Artificial intelligence and the Brussels effect
Published on 20/06/2023ARTIFICIAL INTELLIGENCE AND THE BRUSSELS EFFECT
One of AEPL's most important actions at the moment is the recognition of our Artificial Intelligence working group, led by our friend Joël De Decker, which has been accredited, consulted and involved by the European Commission in the preparation of proposed legislation on the role of ethics in the use of artificial intelligence. This is legislation designed to protect us from the abuses of AI. AI is booming. The biggest search engines are using it: Amazon, Apple, Facebook, IBM, Microsoft on the American side and Baidu on the Chinese side. It should be noted that these will very soon be subject to European legislation, including the contribution of our working group, when it comes into force. This legislation will be part of what is known as the Brussels effect, i.e. how the European Union manages to influence, even indirectly, the course of the world while governing itself.
It is a kind of soft power, largely unknown to the people of Europe, a discreet but very real, unprecedented and profoundly underestimated global power that the EU, the world's largest market, wields through its legal standards. This normative power is one of the essential (and peaceful) levers of this influence, which not only affects companies located in Europe, but also applies to companies in third countries, including American and Chinese companies. A better understanding of this mechanism helps to explain why the EU is currently the only jurisdiction capable of exerting unilateral influence in a number of areas of law, ranging from antitrust and privacy legislation to health and environmental regulation.

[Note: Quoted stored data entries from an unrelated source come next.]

Crystal; Space group; Theory; Remark; net spin moment [μB/atom]
Na2ZrP2; P-3m1; r2SCAN; -; 0.00
Na4WO5; P-1; r2SCAN; -; 0.00
TlVO2(SeO3); Pna21; r2SCAN; -; 0.00
ilmenite NaBiO3; R-3; PBEsol; -; 0.00
RbTaWO6; Imma; r2SCAN; -; 0.00
Cu2ZnGa; P4/nmm; r2SCAN; -; 0.00
Sc2Co3Si5; P4/mnc; r2SCAN; the magnetic order is undecided; 0.00
TlBrCl; I41; r²SCAN+rVV10; -; 0.00
AuThTe; P4/nmm; r²SCAN+rVV10; -; 0.04
RbPd2P2; I4/mmm; r2SCAN; -; 0.00
Ce3Ni2B2N3; I4/mmm; r2SCAN; -; 0.19
LiIrP; P4/nmm; r²SCAN+rVV10; -; 0.00
RbRh2P2; I4/mmm; r²SCAN+rVV10; -; 0.00
CsLiCl2; P4/nmm; r²SCAN+rVV10; -; 0.00
RuAsSe; P21/c; r²SCAN+rVV10; -; 0.00
TlTeF5; Pbcm; r2SCAN; -; 0.00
Simulation summary

compound  symmetry  case  theory  remark  result
ZnMgGe₃O₈  Cm, #8  neutral germanium vacancy (site 1 of 2), 26-atom cell  r2SCAN+rVV10  -  net magnetic moment of the simulation cell (spin only) 4 μ_B; highest spin moment of any atom 0.637 μ_B
Mg12Zn2InGa3  P-6  -  hybrid DFT (HSE06)  -  density of electronic states g(E) within roughly 0.4 eV on either side of the Fermi level 0.341 states/eV per atom; energy relative to the composition-weighted average of Mg₆ZnGa₂ and Mg₆ZnIn₂ in their P6̄2m forms 1.355 meV/atom
NbZrCGe  P3̄m1, #164  neutral niobium-on-germanium antisite defect, 32-atom cell, from the pure elements  r2SCAN-L  doubtful: it includes the strain energy of another functional's geometry  defect formation enthalpy ΔHf 2.61 eV
AgHg2BS4  Pmn21  Se substituting for S (site 3 of 3), 1 in 16  DFT (LDA)  doubtful: it includes the strain energy of another functional's geometry  energy of substitution 0.65 eV
Sr₂CuO₃ (distrontium cuprate)  Immm, #71  tantalum substituting for copper, 1 in 5  TM  -  density of electronic states g(E) within roughly 0.4 eV on either side of the Fermi level 0.164 states/eV per atom
PbCa(110) surface  P4/mmm, #123  12.6 Å film  DFT (PBEsol)  -  surface energy 0.57 J m⁻²
Rh₅NbSi  P4/mmm, #123  neutral silicon vacancy, 28-atom cell  v2-sregTM  -  density of electronic states g(E) within roughly 0.4 eV on either side of the Fermi level 0.862 states/eV per atom
Mn₂CrSi(110) surface  Fm3̄m, #225  3.9 Å film  DFT (r2SCAN)  doubtful  net magnetic moment μ 0.73 μ_B/atom
Zn₄AgPd₅(101) surface  P4/mmm, #123  11.4 Å film  DFT (r2SCAN)  -  mean distance to the closest neighbouring atom 2.586 angstrom; film thickness t from the outermost nuclear positions 10.70 angstrom; min. internuclear distance 2.502 angstrom
NiGeO₃(0001) surface  R3̄, #148  4.5 Å film  r2SCAN+rVV10  -  surface energy 1.17 J m⁻²
GaZn₂CuY₄  R3̄m, #166  mercury substituting for zinc, 1 in 8  DFT (r2SCAN)  -  energy of substitution -0.33 eV
Mn4SnSb3  P-6m2  In substituting for Sn, 1 in 4  DFT (r2SCAN)  -  density of electronic states g(E) within roughly 0.4 eV on either side of the Fermi level 0.426 states/eV per atom; spin polarization ratio near the Fermi energy 4.62 %; net magnetic moment of the simulation cell (spin only) 57.69 μ_B; highest spin moment of any atom 3.986 μ_B
Co₇Hf₄Ge₆  Im3̄m, #229  titanium substituting for hafnium, 1 in 8  DFT (r2SCAN)  -  density of electronic states g(E) within roughly 0.4 eV on either side of the Fermi level 0.521 states/eV per atom
Ge₃SSeTe(010) surface  Cm, #8  4.0 Å film  DFT (LDA)  -  calculated direct gap Eg,dir 1.099 eV
Al₃Zn₄  P6₃/m, #176  -  HISS  -  density of electronic states g(E) within roughly 0.4 eV on either side of the Fermi level 0.306 states/eV per atom
NiSO4  Cmcm  neutral O interstitial, 48-atom cell  hybrid DFT (HSE06)  not the ground state  calculated maximum bandgap in the neighbourhood of the Fermi energy 4.341 eV; calculated electronic gap between occupied and empty levels 4.341 eV; net magnetic moment of the simulation cell (spin only) 16 μ_B; highest spin moment of any atom 1.783 μ_B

Once adopted, EU AI legislation will join the above list.
The result is that markets, third countries and international institutions can do little to limit Europe's global regulatory power*.
—————
*It was a Finn, Anu Bradford, who worked in Brussels and is now a professor at Columbia Law School in New York, who developed her theory of the global power of the European Union in a book entitled "The Brussels Effect" published in 2012.